### PROBLEM
Both the line containing "phonon frequency 778" and the line containing "direct bandgap 3.466" belong to the span. Output exactly that span from the listing below, and nothing outside it.

(SUPPLIED INFORMATION Opens)

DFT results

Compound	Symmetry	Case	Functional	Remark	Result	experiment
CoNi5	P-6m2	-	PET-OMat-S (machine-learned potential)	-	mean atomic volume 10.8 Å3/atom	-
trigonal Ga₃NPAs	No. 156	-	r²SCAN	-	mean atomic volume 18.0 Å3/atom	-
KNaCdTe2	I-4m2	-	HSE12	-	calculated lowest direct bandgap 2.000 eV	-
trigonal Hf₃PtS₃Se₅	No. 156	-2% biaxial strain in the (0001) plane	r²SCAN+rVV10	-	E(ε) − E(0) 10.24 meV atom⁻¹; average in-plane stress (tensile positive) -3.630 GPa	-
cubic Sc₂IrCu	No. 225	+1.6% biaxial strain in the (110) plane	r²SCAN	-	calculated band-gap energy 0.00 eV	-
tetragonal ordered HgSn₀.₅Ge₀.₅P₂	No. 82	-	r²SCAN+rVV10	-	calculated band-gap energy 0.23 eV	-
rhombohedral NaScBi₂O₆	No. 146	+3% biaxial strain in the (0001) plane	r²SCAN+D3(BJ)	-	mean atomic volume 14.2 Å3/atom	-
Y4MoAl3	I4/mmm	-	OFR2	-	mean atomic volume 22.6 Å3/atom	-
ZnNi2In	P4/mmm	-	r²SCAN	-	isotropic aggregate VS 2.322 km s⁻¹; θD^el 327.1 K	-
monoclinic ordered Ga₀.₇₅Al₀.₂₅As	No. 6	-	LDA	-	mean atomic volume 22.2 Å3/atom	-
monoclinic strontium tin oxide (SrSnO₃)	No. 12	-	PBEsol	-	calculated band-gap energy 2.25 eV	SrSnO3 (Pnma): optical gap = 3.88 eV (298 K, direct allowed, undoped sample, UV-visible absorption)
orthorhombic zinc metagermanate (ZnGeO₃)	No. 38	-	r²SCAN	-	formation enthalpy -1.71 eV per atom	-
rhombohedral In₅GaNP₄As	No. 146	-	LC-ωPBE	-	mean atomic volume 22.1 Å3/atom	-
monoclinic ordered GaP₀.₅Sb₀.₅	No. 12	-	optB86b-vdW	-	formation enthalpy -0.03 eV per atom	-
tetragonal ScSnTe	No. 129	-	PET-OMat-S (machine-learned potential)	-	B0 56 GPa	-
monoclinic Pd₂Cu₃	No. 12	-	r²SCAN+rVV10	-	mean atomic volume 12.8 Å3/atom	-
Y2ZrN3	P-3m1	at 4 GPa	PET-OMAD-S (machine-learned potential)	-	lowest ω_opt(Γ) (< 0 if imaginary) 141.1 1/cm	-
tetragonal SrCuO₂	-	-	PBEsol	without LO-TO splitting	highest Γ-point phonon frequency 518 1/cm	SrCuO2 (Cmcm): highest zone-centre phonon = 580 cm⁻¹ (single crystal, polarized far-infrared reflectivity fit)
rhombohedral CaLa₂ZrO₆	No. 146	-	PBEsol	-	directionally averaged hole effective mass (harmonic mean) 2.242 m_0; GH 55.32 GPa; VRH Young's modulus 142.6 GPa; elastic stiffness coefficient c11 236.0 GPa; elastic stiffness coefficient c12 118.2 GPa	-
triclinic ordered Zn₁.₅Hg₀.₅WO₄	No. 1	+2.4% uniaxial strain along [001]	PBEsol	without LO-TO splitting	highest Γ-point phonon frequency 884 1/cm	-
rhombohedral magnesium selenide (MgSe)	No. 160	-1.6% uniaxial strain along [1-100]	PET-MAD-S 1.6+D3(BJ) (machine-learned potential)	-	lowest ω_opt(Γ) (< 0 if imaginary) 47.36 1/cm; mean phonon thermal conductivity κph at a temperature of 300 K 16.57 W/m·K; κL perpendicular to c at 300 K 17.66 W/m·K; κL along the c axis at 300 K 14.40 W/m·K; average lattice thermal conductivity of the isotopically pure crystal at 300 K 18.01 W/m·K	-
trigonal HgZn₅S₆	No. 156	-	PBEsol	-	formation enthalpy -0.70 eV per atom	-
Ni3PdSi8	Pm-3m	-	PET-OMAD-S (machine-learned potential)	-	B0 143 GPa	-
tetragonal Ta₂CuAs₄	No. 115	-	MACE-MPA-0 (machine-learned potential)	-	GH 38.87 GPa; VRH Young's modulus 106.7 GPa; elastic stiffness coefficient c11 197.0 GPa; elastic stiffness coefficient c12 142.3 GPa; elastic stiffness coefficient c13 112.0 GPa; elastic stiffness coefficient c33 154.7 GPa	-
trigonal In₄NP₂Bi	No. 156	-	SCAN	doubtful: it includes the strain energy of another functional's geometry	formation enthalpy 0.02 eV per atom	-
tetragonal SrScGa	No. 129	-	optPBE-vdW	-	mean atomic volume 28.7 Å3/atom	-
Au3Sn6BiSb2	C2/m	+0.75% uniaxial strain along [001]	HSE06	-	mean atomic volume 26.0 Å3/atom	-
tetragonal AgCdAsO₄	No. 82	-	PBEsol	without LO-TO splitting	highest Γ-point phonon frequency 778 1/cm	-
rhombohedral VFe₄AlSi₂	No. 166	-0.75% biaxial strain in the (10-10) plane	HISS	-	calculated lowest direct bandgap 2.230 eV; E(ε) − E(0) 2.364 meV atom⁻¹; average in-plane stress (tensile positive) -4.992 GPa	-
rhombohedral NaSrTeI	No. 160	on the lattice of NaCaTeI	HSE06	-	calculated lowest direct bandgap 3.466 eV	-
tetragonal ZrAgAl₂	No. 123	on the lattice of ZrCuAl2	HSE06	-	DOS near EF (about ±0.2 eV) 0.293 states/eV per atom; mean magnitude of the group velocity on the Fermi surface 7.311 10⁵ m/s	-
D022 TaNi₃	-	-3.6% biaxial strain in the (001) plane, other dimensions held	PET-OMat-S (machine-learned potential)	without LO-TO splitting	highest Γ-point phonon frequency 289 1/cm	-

(SUPPLIED INFORMATION Closes)

### RESPONSE BOX
tetragonal AgCdAsO₄	No. 82	-	PBEsol	without LO-TO splitting	highest Γ-point phonon frequency 778 1/cm	-
rhombohedral VFe₄AlSi₂	No. 166	-0.75% biaxial strain in the (10-10) plane	HISS	-	calculated lowest direct bandgap 2.230 eV; E(ε) − E(0) 2.364 meV atom⁻¹; average in-plane stress (tensile positive) -4.992 GPa	-
rhombohedral NaSrTeI	No. 160	on the lattice of NaCaTeI	HSE06	-	calculated lowest direct bandgap 3.466 eV	-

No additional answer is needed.